Browsing Tag: Solar Power

Wind power for Alaska Airlines up in Nome, Alaska.

Wind power for Alaska Airlines up in Nome, Alaska. Photo from Alaska Airlines.

So where the heck is Nome, Alaska? It is pretty darn as close to the middle of no where as you can get, although it is on the western edge of Alaska. It is a small town of less than 4,000 people and transportation to destinations outside the city is difficult to come by. Roads connect Nome to smaller cities up to 54 miles away, but there are no roads connecting the city to the rest of the world. For the town to operate, it requires transportation via water and air.

Air travel becomes a necessity to get goods and people to and from remote areas in Alaska and Alaska Airlines is one of a few airlines operating out of Nome – it is also the largest.

Nome has long days in the summer, short in the winter and is the end destination of the Iditarod dog sled race. The remote city is also known for its fierce winds of 80 to 90mph. With being so remote, having strong winds and long days of light in the summer, it makes sense for locals to look at alternative sources of energy and that is just what Alaska Airlines has done.
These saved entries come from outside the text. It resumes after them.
Relaxed structures: WZrSeTe3

A uniaxial stress strained WZrSeTe3 along [1-100]. Positive strain is tensile. Indices refer to the conventional cell of the ordered crystal (P3m1). The atoms and the rest of the lattice relaxed, so that the only stress is the imposed one.

WZrSeTe3 (P3m1), -0.75% uniaxial strain along [1-100], relaxed in rev-vdW-DF2 (VASP):
{"group": "Cm", "cell": {"a": 6.284, "b": 3.669, "c": 13.765, "beta": 90.1}, "sites": [["Se", "2a", 0.1674, 0.5, 0.6175], ["Te", "2a", 0.1677, 0.5, 0.8823], ["Te", "2a", 0.3328, 0, 0.1254], ["Te", "2a", 0.3338, 0, 0.3839], ["W", "2a", 0.1675, 0.5, 0.2546], ["Zr", "2a", 0.3308, 0, 0.7362]]}

WZrSeTe3 (P3m1), -1.5% uniaxial strain along [1-100], relaxed in rev-vdW-DF2 (VASP):
{"group": "Cm", "cell": {"a": 6.237, "b": 3.678, "c": 13.808, "beta": 90.1}, "sites": [["Se", "2a", 0.168, 0.5, 0.6174], ["Te", "2a", 0.1697, 0.5, 0.8823], ["Te", "2a", 0.3324, 0, 0.1257], ["Te", "2a", 0.3333, 0, 0.3839], ["W", "2a", 0.168, 0.5, 0.2548], ["Zr", "2a", 0.3287, 0, 0.736]]}

WZrSeTe3 (P3m1), -2.25% uniaxial strain along [1-100], relaxed in rev-vdW-DF2 (VASP):
{"group": "Cm", "cell": {"a": 6.189, "b": 3.685, "c": 13.85, "beta": 90.08}, "sites": [["Se", "2a", 0.1693, 0.5, 0.6172], ["Te", "2a", 0.1723, 0.5, 0.8822], ["Te", "2a", 0.3312, 0, 0.126], ["Te", "2a", 0.332, 0, 0.3839], ["W", "2a", 0.1675, 0.5, 0.255], ["Zr", "2a", 0.3277, 0, 0.7357]]}

WZrSeTe3 (P3m1), -2.25% uniaxial strain along [1-100], other dimensions held, relaxed in rev-vdW-DF2 (VASP):
{"group": "Cm", "cell": {"a": 6.189, "b": 3.656, "c": 13.742, "beta": 90.0}, "sites": [["Se", "2a", 0.1683, 0.5, 0.384], ["Te", "2a", 0.1713, 0.5, 0.1164], ["Te", "2a", 0.3324, 0, 0.8754], ["Te", "2a", 0.3324, 0, 0.6149], ["W", "2a", 0.1676, 0.5, 0.7451], ["Zr", "2a", 0.328, 0, 0.2642]]}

Recently the airline built a 30-foot wind turbine next to the Nome Terminal and installed solar panel array on the roof.  According to Alaska, “the project is the first foray for Alaska Airlines into using wind and solar power to produce a significant amount of an airport’s electricity – and it appears to be the first time a domestic carrier has pursued alternative energy for an airport operation.”

Alaska is hoping that the turbine and solar panels will produce around 15,000 kilowatt hours of power per year, which is about 6 percent of the terminal’s load. If successful, the concept may be expanded to other rural airports in Alaska, said Ron Suttell, Alaska’s director of facilities planning and administration.

“The turbine was selected because it performs well in turbulent air, it is engineered to continue producing electricity in harsh climates and high winds, and the design eliminates icing issues on the blades,” Chris Andree, Alaska Airlines’ regional manager of properties and facilities, who oversaw the project for the airline.